Glen Lynam working on a Woodies Garden. Photo: Kyran O'Brien

Glen Lynam working on a Woodies Garden. Photo: Kyran O'Brien

TOWERING castles covered in AstroTurf, spaceships embedded in hilly slopes and tango dancers tapping their feet – this year's Bloom Festival is shaping up to be the most eclectic yet.

Now in its seventh year, the five-day festival kicks off next Thursday, June 30.

"We had over 80,000 people here last year and we expect even more this year," Bloom show manager Gary Graham told the Herald.

"This is like a gardening catwalk show. But it isn't just for the 'garden-istas' it's for families, too.

"Chelsea Flower Show is for hardcore horticulturists but we're about getting families involved and interested."

 

PLANNING

It's certainly a family-friendly event; tickets are just €20 and kids go for free.

At the moment, the festival area at Phoenix Park is a building site, with gardeners in day-glo jackets laying down pansies and paving slabs.

"They've been here since the end of April. It takes a lot of time and planning to get everything just right in time for the visitors," Mr Graham explained.

"There are 28 gardens all together and there is a great mix – from African style huts to '70s- style mobile homes. We will even dave some tango dancers here tapping away."

But Mr Graham says when it comes to crowd-pleasers – you can go wrong with a splash of colour or a water feature.

"People come to see colour. Flowers are always big. And everyone loves water features because they are so dramatic.
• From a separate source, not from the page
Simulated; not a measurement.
{"property": "adsorption energy", "adsorbate": "SiMeCl3", "adsorbate_name": "trichloro(methyl)silane", "adsorbate_formula": "CH3Cl3Si", "surface": "bare Mo(110)", "series": ["Adsorption of the methylchlorosilanes on bare Mo(110), changing the number of Cl", "Adsorption of SiMeCl3 on the close-packed faces of bare metals, changing the metal", "Adsorption of SiMeCl3 on the metals, nitrides and oxides that meet in selective deposition, changing the surface"], "definition": "The energy of the slab with one adsorbate, less those of the relaxed clean slab and the free adsorbate, so that a negative one means binding. It has no zero-point, thermal or spin–orbit term.", "method": "Plane-wave PAW DFT, with a dipole correction and Gaussian smearing of 0.2 eV, extrapolated to none. r²SCAN+rVV10 relaxed the slabs at a cutoff of 570 eV with a Γ-centred 3×3 mesh. rev-vdW-DF2 and vdW-DF2 each relaxed the lowest structure and its references again, with no search of its own (so a looser form may be lower in it) and with the slab scaled to its own lattice, at 510 eV (570 for vdW-DF2). The free adsorbate is in a box, at Γ with 0.01 eV of smearing. The DFT code's cutoffs are the middle of a smooth edge, and its single points have its search for lower electronic states. The slab's runs have no spin.", "slab": "The slab was cut from the bulk crystal, with 4 atomic layers. The lowest 2 are held at the bulk's places. Its cell has 64 Mo, and one adsorbate on one side, which is 0.89 per nm².", "search": "The learned potential PET-MAD with D3 and another learned potential proposed poses from 240 starts and 48 further moves. DFT took a few steps in 11 trials, and went on to relax 6. The search was for the whole molecule, and didn't look for its reactions, whose products may lie much lower. Starts were put in contact, so a barrier may lie between the gas and a structure here.", "known_errors": "Against 16 measured energies of NH₃ and small organic molecules on Cu, Ag, Au and Pt, r²SCAN+rVV10 failed our check. It missed them by 0.22 eV on average (31% of their mean), always binding too strongly, and changes between like cases by 0.22 eV (42%). The other methods' errors in the energies were 11% in rev-vdW-DF2, 34% in vdW-DF2 and 55% in RPBE (4 cases). None of those adsorbates had Cl or Si. Against the RPA on its own structures, on Cu, Ru, Mo and TiN, r²SCAN+rVV10 bound molecules more strongly by 0.42 eV on average (44%, in 38 cases), and atoms and radicals by 0.45 eV (12%, in 17). rev-vdW-DF2 did so by 21% and 13%. In 70 random cases, two searches that were at least as thorough as this one differed by over 0.05 eV in five (by up to 1.2 eV, or about 50%), and in a sixth only one of them found a minimum with the molecule whole. So a lower structure is missed in a few per cent or more. In 25 cases, 1.3 to 2 times the area moved the energy by 0.02 eV on average (1%), and 0.19 at most. On ten metallic faces two more held layers moved CO's and O's energies by 0.06 eV on average (2%), and by 0.13 at most.", "adsorption_energy_eV": {"r²SCAN+rVV10": -0.81, "rev-vdW-DF2": -0.7, "vdW-DF2": -0.42}, "agreement": "The 3 functionals agree on the sign. They span 0.39 eV, or 48% of r²SCAN+rVV10's value.", "lower_product_from_another_start": {"about": "So in r²SCAN+rVV10 the whole adsorbate is at best metastable. The barrier to this wasn't calculated and may be high, and other products may lie lower.", "binding": "It is split into CH3Si (bonded to the surface's Mo) and 3 × Cl (bonded to the surface's Mo). Within the adsorbate 3 Si–Cl bonds opened.", "energy_from_the_same_zero_eV": {"r²SCAN+rVV10": -5.76, "rev-vdW-DF2": -5.31, "vdW-DF2": -4.04}}, "log10_of_the_desorption_rate_per_s": {"about": "Only an estimate, which takes the binding energy for the barrier. Its prefactor of 1e16 per second is assumed, and could be off by two or three powers of ten. Each 0.1 eV of error in the energy is about another, and r²SCAN+rVV10 mostly binds too strongly, so the true rate is probably higher, and may lie outside the range. A reaction may come first.", "150 °C": {"r²SCAN+rVV10": 6, "range_over_the_functionals": [6, 11]}, "300 °C": {"r²SCAN+rVV10": 9, "range_over_the_functionals": [9, 12]}}, "in_r²SCAN+rVV10": {"geometry": {"about": "A bond here is a distance within 0.4 Å of the sum of two covalent radii, or 0.3 Å with H.", "binding": "2 of its Cl are each bonded to 1 Mo of the surface.", "bonds_to_the_surface": {"adsorbate Cl (which had bonds to 1 Si) to surface Mo": {"ang": [2.72, 2.72], "bond_index_ICOBI": [0.18, 0.18]}}, "height_of_its_lowest_Cl_over_the_outermost_Mo_ang": 2.78, "its_most_changed_bonds_free_and_adsorbed_ang": {"Si–Cl": [[2.039, 2.076], [2.04, 2.075], [2.04, 2.033]], "Si–C": [[1.838, 1.829]], "C–H": [[1.091, 1.097], [1.091, 1.092], [1.091, 1.092]]}, "largest_move_in_the_slab_but_for_H_ang": {"Mo": 0.07}, "shortest_distance_to_its_periodic_images_ang": 7.15}, "parts_of_the_energy_eV": {"straining_the_slab": 0.07, "straining_the_adsorbate": 0.04, "joining_the_two_in_those_shapes": -0.92}, "rVV10's_term_within_the_whole_eV": -0.48, "bader_charges_e": {"net_on_the_adsorbate's_atoms": -0.1, "at_its_closest_bonds_before_and_after": {"adsorbate Cl (which had bonds to 1 Si)": [-0.78, -0.8], "surface Mo": [-0.07, 0.05]}}, "dipole_of_the_free_adsorbate_debye": 1.95, "work_function_clean_and_covered_eV": [4.74, 3.91], "d_band_centre_of_the_clean_site_from_the_fermi_level_eV": {"Mo": -0.22}, "other_relaxed_structures": [{"binding": "3 of its Cl are each bonded to 1 Mo of the surface.", "closest_bonds": ["adsorbate Cl (which had bonds to 1 Si) to surface Mo, 2.77 Å", "adsorbate Cl (which had bonds to 1 Si) to surface Mo, 2.77 Å"], "energy_from_the_same_zero_eV": -0.8}, {"binding": "2 of its Cl are each bonded to 1 Mo of the surface.", "closest_bonds": ["adsorbate Cl (which had bonds to 1 Si) to surface Mo, 2.74 Å", "adsorbate Cl (which had bonds to 1 Si) to surface Mo, 2.76 Å"], "energy_from_the_same_zero_eV": -0.77}], "structure": {"about": "In Å, from the slab's nearest atom, with z along the outward normal.", "cell_ang": [[10.891, 0.0, 0.0], [-3.63, 10.268, 0.0], [0.0, 0.0, 28.0]], "adsorbate": ["Si -1.38 -0.95 3.66", "C -2.88 0.10 3.67", "H -2.66 1.04 4.19", "H -3.68 -0.42 4.20", "H -3.22 0.34 2.66", "Cl 0.22 -0.03 2.71", "Cl -1.72 -2.77 2.71", "Cl -0.76 -1.40 5.54"], "nearest_atoms_of_the_slab": ["Mo 0.00 0.00 0.00", "Mo -1.82 -2.58 0.00", "Mo -2.74 0.00 -0.10", "Mo -5.44 -0.01 -0.07", "Mo -3.63 2.56 -0.07", "Mo -0.90 -5.16 -0.08", "Mo 2.74 0.00 -0.08", "Mo 0.93 -2.59 -0.10", "Mo -0.91 2.57 -0.08", "Mo -4.55 -2.58 -0.08"]}}, "as_the_other_functionals_relaxed_it": {"rev-vdW-DF2": {"lattice_longer_by_percent": 0.1, "bond_from_its_Cl_to_Mo_ang": 2.71}, "vdW-DF2": {"lattice_longer_by_percent": 2.7, "binding": "No atom of it is within bonding distance of the surface, and it has no ordinary hydrogen bond.", "distance_from_its_Cl_to_Mo_ang": 3.29}}, "orbital_levels_from_the_vacuum_eV": {"about": "An empty level within 1.2 eV of the vacuum is left out.", "r²SCAN+rVV10": {"free_adsorbate": {"highest_filled": -8.11}}}, "runs_below": "They are those on the slab with its adsorbate, and any that ran out of memory. The references' had like inputs, and are left out with their warnings. The first steps were stopped after six on purpose, which the DFT code can call a failure.", "run_times": ["relaxations with a learned potential, and not DFT (72 atoms): 24 s on one shared H100.", "search for poses with the learned potential PET-MAD-S 1.6.0 and D3 (72 atoms): 455 s on 16 vCPUs (Intel Xeon).", "r²SCAN+rVV10 first steps from several poses in the DFT code, 4 runs (72 atoms): 1,744 to 6,543 s each on 8 vCPUs (AMD EPYC, Intel Xeon).", "r²SCAN+rVV10 relaxation, 5 runs (72 atoms): 264 to 1,202 s each on 8 vCPUs (AMD EPYC, Intel Xeon).", "run in the DFT code that needed more memory, 2 runs: 310 to 659 s each on 8 vCPUs (AMD EPYC).", "r²SCAN+rVV10 single point (72 atoms): 577 s on 16 vCPUs (AMD EPYC).", "r²SCAN+rVV10 single point, 3 runs (72 atoms): 497 to 1,060 s each on 8 vCPUs (AMD EPYC, Intel Xeon).", "rev-vdW-DF2 relaxation, 2 runs (72 atoms): 879 to 1,485 s each on 8 vCPUs (Intel Xeon).", "rev-vdW-DF2 single point, 2 runs (72 atoms): 142 to 144 s each on 8 vCPUs (AMD EPYC, Intel Xeon).", "vdW-DF2 relaxation, 2 runs (72 atoms): 1,071 to 2,425 s each on 8 vCPUs (AMD EPYC, Intel Xeon).", "vdW-DF2 single point, 2 runs (72 atoms): 270 to 509 s each on 16 vCPUs (Intel Xeon)."]}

People like drama."

And you can't get more dramatic than Fiann O'Nuallain's garden, Destination Bloom.

A large flying saucer lies embedded in the side of a Hobbit-style hill with wild rhubarb and rhododendron sprouting out of the top.
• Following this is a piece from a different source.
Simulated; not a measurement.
{"formula": "C4H13N3NiO6V2", "space_group": "P-1", "property": "electric field gradients and quadrupole couplings", "method": {"name": "r²SCAN+rVV10", "program": "our DFT code", "known_error": "In our tests on 74 crystals, none a known magnet or with a U, 83 quadrupole couplings lay typically 10% from the measured ones, but small ones can be far off, and in four salts with nearly degenerate d orbitals Fe's Mössbauer splittings were mostly 1.6 to 3 times too large."}, "notes": ["The gradients are for atoms at rest. Vzz is the tensor's principal value of largest size. A coupling is the size of eQVzz/h, for the isotope's tabulated quadrupole moment Q (Stone, IAEA, INDC(NDS)-0833, 2021). A site's number counts its element's sites in the structure's order.", "The gradient at Ni is less sure than the known error says. In our repeats of gradients over 0.3 × 10²¹ V/m² that passed our other checks, our DFT code's and VASP's sizes differed by over a quarter at 17 of 48 sites of Ni and 12 of 44 of Ir, against 4% of all others.", "The gradients are those of the magnetic state, whose order, uneven filling of the orbitals or slight distortion can give a site a gradient or an asymmetry that the structure's symmetry forbids. Where it makes a site's atoms differ, the largest is given. An NQR line leaves out the hyperfine field of that order, which would split it.", "Our tests had no ²H, and no ¹⁴N in a molecule. Where water or a CH₃, NH₃ or NH₄ group turns, a measured coupling is an average, and can be far smaller.", "The remaining notes are on the crystal's structure and ground state.", "Without a U, the gap in r²SCAN+rVV10 of a compound with moments on an open d shell can be several times too narrow.", "r²SCAN+rVV10 can choose the wrong magnetic order, or give one to a crystal that really has none."], "caution": "Some of these results are doubtful; see the notes after them.", "structure": {"cell": {"a": 7.232, "b": 7.983, "c": 10.089, "alpha": 102.55, "beta": 102.94, "gamma": 98.07}, "sites": [["N", "2i", 0.1031, 0.1475, 0.3536], ["N", "2i", 0.195, 0.4054, 0.2188], ["N", "2i", 0.332, 0.0484, 0.1804], ["H", "2i", -0.0154, 0.0634, 0.3561], ["H", "2i", 0.0501, 0.6545, 0.6088], ["H", "2i", 0.097, 0.4687, 0.1716], ["H", "2i", 0.1455, 0.3557, 0.5377], ["H", "2i", 0.2138, 0.8407, 0.2495], ["H", "2i", 0.2132, 0.5894, 0.4134], ["H", "2i", 0.2579, 0.0212, 0.4945], ["H", "2i", 0.3225, 0.4401, 0.1955], ["H", "2i", 0.3423, 0.9656, 0.0913], ["H", "2i", 0.3821, 0.4507, 0.4167], ["H", "2i", 0.3982, 0.1958, 0.4585], ["H", "2i", 0.4641, 0.919, 0.3301], ["H", "2i", 0.4489, 0.1493, 0.2131], ["Ni", "2i", 0.0779, 0.1382, 0.1443], ["V", "2i", 0.223, 0.2433, 0.8743], ["V", "2i", 0.3216, 0.6511, 0.8912], ["C", "2i", 0.0996, 0.3291, 0.4228], ["C", "2i", 0.2311, 0.4552, 0.3738], ["C", "2i", 0.2783, 0.0832, 0.411], ["C", "2i", 0.3271, 0.9588, 0.2927], ["O", "2i", 0.0709, 0.1196, 0.9367], ["O", "2i", 0.1884, 0.8024, 0.8815], ["O", "2i", 0.1744, 0.4607, 0.9093], ["O", "2i", 0.1841, 0.1617, 0.7069], ["O", "2i", 0.3937, 0.6015, 0.748], ["O", "2i", 0.4724, 0.2613, 0.9593]], "relaxed_in": "r²SCAN+rVV10", "starting_structure": "a measured one from the Crystallography Open Database"}, "values": {"sites": {"N1": {"Vzz_1e21_V_per_m2": -7.64, "asymmetry": 0.4, "isotope": "14N", "quadrupole_coupling_size_MHz": 3.78, "highest_NQR_line_MHz": 3.21}, "N2": {"Vzz_1e21_V_per_m2": -6.49, "asymmetry": 0.42, "isotope": "14N", "quadrupole_coupling_size_MHz": 3.21, "highest_NQR_line_MHz": 2.74}, "N3": {"Vzz_1e21_V_per_m2": -6.53, "asymmetry": 0.39, "isotope": "14N", "quadrupole_coupling_size_MHz": 3.23, "highest_NQR_line_MHz": 2.74}, "H1": {"Vzz_1e21_V_per_m2": 3.17, "asymmetry": 0.13, "isotope": "2H", "quadrupole_coupling_size_MHz": 0.219, "highest_NQR_line_MHz": 0.172}, "H2": {"Vzz_1e21_V_per_m2": 2.66, "asymmetry": 0.06, "isotope": "2H", "quadrupole_coupling_size_MHz": 0.184, "highest_NQR_line_MHz": 0.14}, "H3": {"Vzz_1e21_V_per_m2": 3.35, "asymmetry": 0.1, "isotope": "2H", "quadrupole_coupling_size_MHz": 0.232, "highest_NQR_line_MHz": 0.179}, "H4": {"Vzz_1e21_V_per_m2": 2.59, "asymmetry": 0.04, "isotope": "2H", "quadrupole_coupling_size_MHz": 0.179, "highest_NQR_line_MHz": 0.136}, "H5": {"Vzz_1e21_V_per_m2": 2.72, "asymmetry": 0.05, "isotope": "2H", "quadrupole_coupling_size_MHz": 0.188, "highest_NQR_line_MHz": 0.143}, "H6": {"Vzz_1e21_V_per_m2": 2.72, "asymmetry": 0.05, "isotope": "2H", "quadrupole_coupling_size_MHz": 0.188, "highest_NQR_line_MHz": 0.143}, "H7": {"Vzz_1e21_V_per_m2": 2.71, "asymmetry": 0.06, "isotope": "2H", "quadrupole_coupling_size_MHz": 0.187, "highest_NQR_line_MHz": 0.143}, "H8": {"Vzz_1e21_V_per_m2": 3.39, "asymmetry": 0.1, "isotope": "2H", "quadrupole_coupling_size_MHz": 0.235, "highest_NQR_line_MHz": 0.182}, "H9": {"Vzz_1e21_V_per_m2": 3.42, "asymmetry": 0.12, "isotope": "2H", "quadrupole_coupling_size_MHz": 0.237, "highest_NQR_line_MHz": 0.185}, "H10": {"Vzz_1e21_V_per_m2": 2.74, "asymmetry": 0.04, "isotope": "2H", "quadrupole_coupling_size_MHz": 0.189, "highest_NQR_line_MHz": 0.144}, "H11": {"Vzz_1e21_V_per_m2": 2.69, "asymmetry": 0.07, "isotope": "2H", "quadrupole_coupling_size_MHz": 0.186, "highest_NQR_line_MHz": 0.143}, "H12": {"Vzz_1e21_V_per_m2": 2.66, "asymmetry": 0.04, "isotope": "2H", "quadrupole_coupling_size_MHz": 0.184, "highest_NQR_line_MHz": 0.14}, "H13": {"Vzz_1e21_V_per_m2": 3.28, "asymmetry": 0.13, "isotope": "2H", "quadrupole_coupling_size_MHz": 0.227, "highest_NQR_line_MHz": 0.178}, "Ni": {"Vzz_1e21_V_per_m2": 1.35, "asymmetry": 0.59, "isotope": "61Ni", "quadrupole_coupling_size_MHz": 5.29, "highest_NQR_line_MHz": 2.79}, "V1": {"Vzz_1e21_V_per_m2": 3.13, "asymmetry": 0.68, "Vzz_axis": "at 85° to its shortest bond (to O)", "isotope": "51V", "quadrupole_coupling_size_MHz": 3.94, "highest_NQR_line_MHz": 0.802}, "V2": {"Vzz_1e21_V_per_m2": -3.67, "asymmetry": 0.18, "Vzz_axis": "at 30° to its shortest bond (to O)", "isotope": "51V", "quadrupole_coupling_size_MHz": 4.62, "highest_NQR_line_MHz": 0.987}, "C1": {"Vzz_1e21_V_per_m2": 2.75, "asymmetry": 0.36}, "C2": {"Vzz_1e21_V_per_m2": 2.69, "asymmetry": 0.26}, "C3": {"Vzz_1e21_V_per_m2": 2.54, "asymmetry": 0.26}, "C4": {"Vzz_1e21_V_per_m2": 2.54, "asymmetry": 0.29}, "O1": {"Vzz_1e21_V_per_m2": 2.12, "asymmetry": 0.3, "isotope": "17O", "quadrupole_coupling_size_MHz": 1.31, "highest_NQR_line_MHz": 0.388}, "O2": {"Vzz_1e21_V_per_m2": -4.22, "asymmetry": 0.63, "isotope": "17O", "quadrupole_coupling_size_MHz": 2.61, "highest_NQR_line_MHz": 0.734}, "O3": {"Vzz_1e21_V_per_m2": 2.98, "asymmetry": 0.76, "isotope": "17O", "quadrupole_coupling_size_MHz": 1.84, "highest_NQR_line_MHz": 0.508}, "O4": {"Vzz_1e21_V_per_m2": -1.44, "asymmetry": 0.9, "isotope": "17O", "quadrupole_coupling_size_MHz": 0.893, "highest_NQR_line_MHz": 0.24}, "O5": {"Vzz_1e21_V_per_m2": -2.52, "asymmetry": 0.84, "isotope": "17O", "quadrupole_coupling_size_MHz": 1.56, "highest_NQR_line_MHz": 0.423}, "O6": {"Vzz_1e21_V_per_m2": 3.93, "asymmetry": 0.75, "isotope": "17O", "quadrupole_coupling_size_MHz": 2.43, "highest_NQR_line_MHz": 0.672}}}, "ground_state": {"method": "r²SCAN+rVV10", "program": "our DFT code", "energy_above_hull_meV_per_atom": 78, "magnetic_order": "ferromagnetic", "kind_of_order_is_decided_in_this_method": false}, "notes_on_the_results": {"notes": ["By Löwdin's projections, V1's d orbitals hold 3.28 electrons, and dxy + dx²−y² − (dxz + dyz)/2 − dz² is +0.17, with z along the axis of Vzz; V2's d orbitals hold 3.31 electrons, and dxy + dx²−y² − (dxz + dyz)/2 − dz² is −0.20, with z along the axis of Vzz. These counts move charge from anions to cations, so they compare only between sites with like neighbours, and to about 0.03 electron. A positive imbalance makes Vzz more positive, but uneven p orbitals, which aren't counted, often outweigh it.", "Where the asymmetry is near 1, Vzz's sign and axis say little.", "The remaining notes are on the crystal's structure and ground state.", "The magnetic order is undecided, since the lowest states are too close to rank with confidence."]}, "run_times": {"this_property": ["Our DFT code, r²SCAN+rVV10 single point with electric field gradients (58 atoms, 80 k-points, spin-polarised): 1.7 min on 16 vCPUs (AMD EPYC).", "Our DFT code, r²SCAN+rVV10 single point (58 atoms, 80 k-points, spin-polarised): 2.1 min on 16 vCPUs (AMD EPYC).", "Together these used 61 vCPU-minutes."]}}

"It's about invasive species," Fiann explained. "Plants that take over and kill other plants.

"We want to get a 1950s retro feeling in the garden, so we're encouraging people to come dressed in Mad Men-style clothing."

Meanwhile, Mark O'Loughlin has taken his inspiration from The Wizard Of Oz and has constructed a giant Emerald City, as part of the Wizard Of Oz Sanctuary Garden.

 

CASTLE

A castle with turrets is covered in artificial grass, pre-loved wendy houses form Munchkinland and the tinman waves at passers-by.
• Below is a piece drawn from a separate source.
outermost atom lies at a depth of 0.0 Å for O, 0.9 Å for Zn and 1.1 Å for Sn", "hse06_gap_eV": 3.15, "r2scan_rvv10_gap_without_spin_orbit_coupling_eV": 1.97, "spin_orbit_coupling_included": true, "bare_ionisation_energy_eV": 8.78, "bare_electron_affinity_eV": 5.64}, "film": {"formula": "ZrSi", "space_group": "Cmcm", "lattice_lengths_A": [3.763, 9.933, 3.751], "face": "(111)", "cells_in_the_ending": 1, "outer_planes_before_relaxing": "ZrSi, ZrSi at 0.8 Å, ZrSi at 2.7 Å", "on_the_relaxed_bare_face": "each element's outermost atom lies at a depth of 0.0 Å for Si and 0.3 Å for Zr", "note": "The lattice lengths are the unstrained crystal's, and the bare levels the strained film's.", "bare_work_function_eV": 4.16}, "fit": "3 cells of ZrSi(111) on 2 of ZnSnO₃(11-20), with [10-1] along [1-10-1], in 85.1 Å² and 200 atoms; the film is strained by +4.9% and −1.0% in the plane and −0.1% along its normal", "values": {"electron_barrier_eV": -0.2, "hole_barrier_eV": 3.35, "work_of_separation_J_per_m2": 2.55, "shortest_distance_across_A": 1.72, "interface_dipole_eV": -1.27}, "standard_errors": {"electron_barrier_eV": 0.2, "hole_barrier_eV": 0.2, "interface_dipole_eV": 0.2}, "definitions": {"electron_barrier_eV": "The substrate's conduction edge less the Fermi level.", "hole_barrier_eV": "The Fermi level less the substrate's valence edge.", "work_of_separation_J_per_m2": "The energy to part the interface into two relaxed slabs, with the film still strained.", "shortest_distance_across_A": "The shortest distance between an atom of the substrate and one of the film.", "interface_dipole_eV": "How far joining raises the film's levels against the substrate's, from where a common vacuum level puts them.", "standard_errors": "Rough allowances for tied endings, a field in a slab, charge in r²SCAN's bands or a semimetal's gap on the k-mesh. They aren't statistical, and leave out the method's own error."}, "search": ["the learned potential PET-MAD, with D3's dispersion, relaxed 32 placings, and has a work of separation of 2.65 J/m² for this one", "ZnSnO₃ ends, before relaxing and in one cell of its face, in O₃, Zn₂Sn₂ at 1.0 Å, O₃ at 1.9 Å, O₃ at 2.8 Å", "ZrSi ends, before relaxing and in one cell of its face, in ZrSi, ZrSi at 0.8 Å, ZrSi at 2.7 Å"], "other_endings": [], "bonding": "shortest distance across 1.72 Å (Si–O, the film's atom first); contacts within 1.17 times their covalent radii and 0.7 Å of both atoms' shortest: Si–O 2.4 per nm² at 1.72–1.74 Å, Zr–O 10.6 per nm² at 2.11–2.42 Å, Si–Zn 1.2 per nm² at 2.50 Å, Si–Sn 1.2 per nm² at 2.58 Å", "structure": {"cell_A": [[5.568, 0.0, 0.0], [1.168, 15.285, 0.0], [0.0, 0.0, 44.8]], "symbols": "O O O Zn Zn Sn Sn O O O O O O Zn Zn Sn Sn O O O O O O Zn Zn Sn Sn O O O O O O Zn Zn Sn Sn O O O O O O Zn Zn Sn Sn O O O O O O Zn Zn Sn Sn O O O O O O Zn Zn Sn Sn O O O O O O Zn Zn Sn Sn O O O O O O Zn Zn Sn Sn O O O O O O Zn Zn Sn Sn O O O O O O Zn Zn Sn Sn O O O O O O Zn Zn Sn Sn O O O O O O Zn Zn Sn Sn O O O O O O Zn Zn Sn Sn O O O Si Zr Zr Si Si Zr Zr Si Si Zr Zr Si Si Zr Zr Si Si Zr Zr Si Si Zr Zr Si Si Zr Zr Si Si Zr Zr Si Si Zr Zr Si Si Zr Zr Si Si Zr Zr Si Si Zr Zr Si Si Zr Zr Si Si Zr Zr Si Si Zr Zr Si", "substrate_atoms": 140, "positions_from_the_learned_potential_A": [[4.34, 4.9, 7.17], [0.67, 2.05,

This year, a lot of the gardeners were left scrambling for new plants due to the late blooming.

"Everything is flowering about a month late. Some plants just won't be in bloom – foxgloves, for example, are out," Gary says.

"But this is show business for flowers – the show must go on and you have to improvise and pick new plants."

But regardless of the lack of blooming buds, there are tons of other attractions; family zones, a music area and food fairs.

"It's 15 acres and there is so much to do and see – I always tell people to come early and spend the day. You will need at least four hours to take everything in," Gary says.

"We have lots of celebrity chefs, including Neven Maguire and Donal Skehan, coming down and rustling up food."